▶ _Page extract_
Having obtained a detailed picture of the magnetization profile perpendicular to the superlattice plane, we now turn to the lateral magnetization. To this end, we carried out off-specular neutron-scattering experiments in the presence of an in-plane magnetic field below the field required to saturate the magnetic hysteresis loop. Representative data displayed in Fig. 3 illustrate the thermal evolution of the neutron reflectivity as a function of the in-plane and out-of-plane wavevectors, Q_x and Q_z.

Figure 3: Off-specular neutron reflectivity taken at several characteristic temperatures.

Thermal evolution of the specular and off-specular neutron intensity represented by Q_x–Q_z maps around the first superlattice Bragg reflection. Representative data are shown in three characteristic temperature regimes:a, T=120 K, below the onset of ferromagnetism at T_M=180 K; b, T=90 K, below the structural transition in the STO substrate at 105 K; and c, T=10 K, below the superconducting transition temperature T_SC=78 K.

In the following, we focus on the first Bragg peak around Q_z=0.03 Å⁻¹, whose intensity consists of both structural and magnetic contributions. As the temperature is lowered below the magnetic transition at T_M=180 K, the Bragg peak intensity increases as expected (see Fig. 3a). The absence of any significant diffuse intensity around the Bragg peak is evidence of the small magnitude of the in-plane magnetic roughness throughout the multilayer. As the temperature is lowered below 105 K, the Bragg peak broadens slightly in the off-specular direction (Fig. 3b). Comparison with previous microscopy work on LCMO films on SrTiO₃ (STO) substrates²¹ shows that this effect probably originates from the cubic-to-tetragonal phase transition of the STO substrate at T_S=105 K, which is associated with crystallographic twin formation and buckling of the substrate surface. The neutron data of Fig. 3 demonstrate that the substrate-induced modulation permeates the entire superlattice.

▶ _Problem_
According to the text on off-specular neutron reflectivity above, at what temperature does the structural transition in the STO substrate take place?

▶ _Extracted records_

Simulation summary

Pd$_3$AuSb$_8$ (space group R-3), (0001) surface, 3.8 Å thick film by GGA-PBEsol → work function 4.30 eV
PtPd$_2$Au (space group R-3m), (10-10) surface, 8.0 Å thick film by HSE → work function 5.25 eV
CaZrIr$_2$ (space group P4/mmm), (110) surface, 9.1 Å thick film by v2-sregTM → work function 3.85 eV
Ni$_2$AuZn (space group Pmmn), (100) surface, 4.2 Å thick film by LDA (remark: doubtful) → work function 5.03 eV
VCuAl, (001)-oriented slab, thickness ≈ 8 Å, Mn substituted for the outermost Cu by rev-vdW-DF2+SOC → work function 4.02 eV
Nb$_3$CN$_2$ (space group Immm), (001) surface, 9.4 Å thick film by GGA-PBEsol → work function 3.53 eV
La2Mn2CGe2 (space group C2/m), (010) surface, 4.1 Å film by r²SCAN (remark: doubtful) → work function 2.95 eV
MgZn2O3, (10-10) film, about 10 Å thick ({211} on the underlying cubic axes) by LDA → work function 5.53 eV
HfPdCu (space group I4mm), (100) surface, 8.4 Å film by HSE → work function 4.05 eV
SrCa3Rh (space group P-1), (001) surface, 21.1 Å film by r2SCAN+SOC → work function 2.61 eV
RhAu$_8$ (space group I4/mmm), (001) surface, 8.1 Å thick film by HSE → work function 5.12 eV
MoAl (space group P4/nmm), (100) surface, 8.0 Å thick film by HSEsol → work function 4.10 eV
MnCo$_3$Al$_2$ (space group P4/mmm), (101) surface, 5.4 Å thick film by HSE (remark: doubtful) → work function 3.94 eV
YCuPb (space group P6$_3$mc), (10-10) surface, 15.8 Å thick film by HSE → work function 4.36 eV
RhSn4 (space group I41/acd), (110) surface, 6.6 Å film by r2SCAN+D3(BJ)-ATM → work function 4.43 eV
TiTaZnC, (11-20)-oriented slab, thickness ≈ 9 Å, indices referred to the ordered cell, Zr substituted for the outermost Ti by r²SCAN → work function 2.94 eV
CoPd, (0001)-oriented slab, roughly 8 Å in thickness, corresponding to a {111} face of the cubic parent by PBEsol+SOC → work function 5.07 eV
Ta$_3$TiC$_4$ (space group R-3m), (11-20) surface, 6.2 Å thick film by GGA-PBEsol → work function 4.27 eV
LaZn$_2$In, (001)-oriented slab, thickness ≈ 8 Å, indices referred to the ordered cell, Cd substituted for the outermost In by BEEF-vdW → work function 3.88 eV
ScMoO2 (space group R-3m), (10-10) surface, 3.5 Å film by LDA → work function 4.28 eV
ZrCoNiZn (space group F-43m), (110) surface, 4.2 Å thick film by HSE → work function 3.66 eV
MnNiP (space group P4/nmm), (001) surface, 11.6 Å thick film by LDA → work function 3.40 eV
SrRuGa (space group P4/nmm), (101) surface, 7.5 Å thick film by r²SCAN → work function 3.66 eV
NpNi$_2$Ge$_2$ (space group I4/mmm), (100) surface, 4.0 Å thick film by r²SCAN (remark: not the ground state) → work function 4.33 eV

▶ _Exercise response_
105 K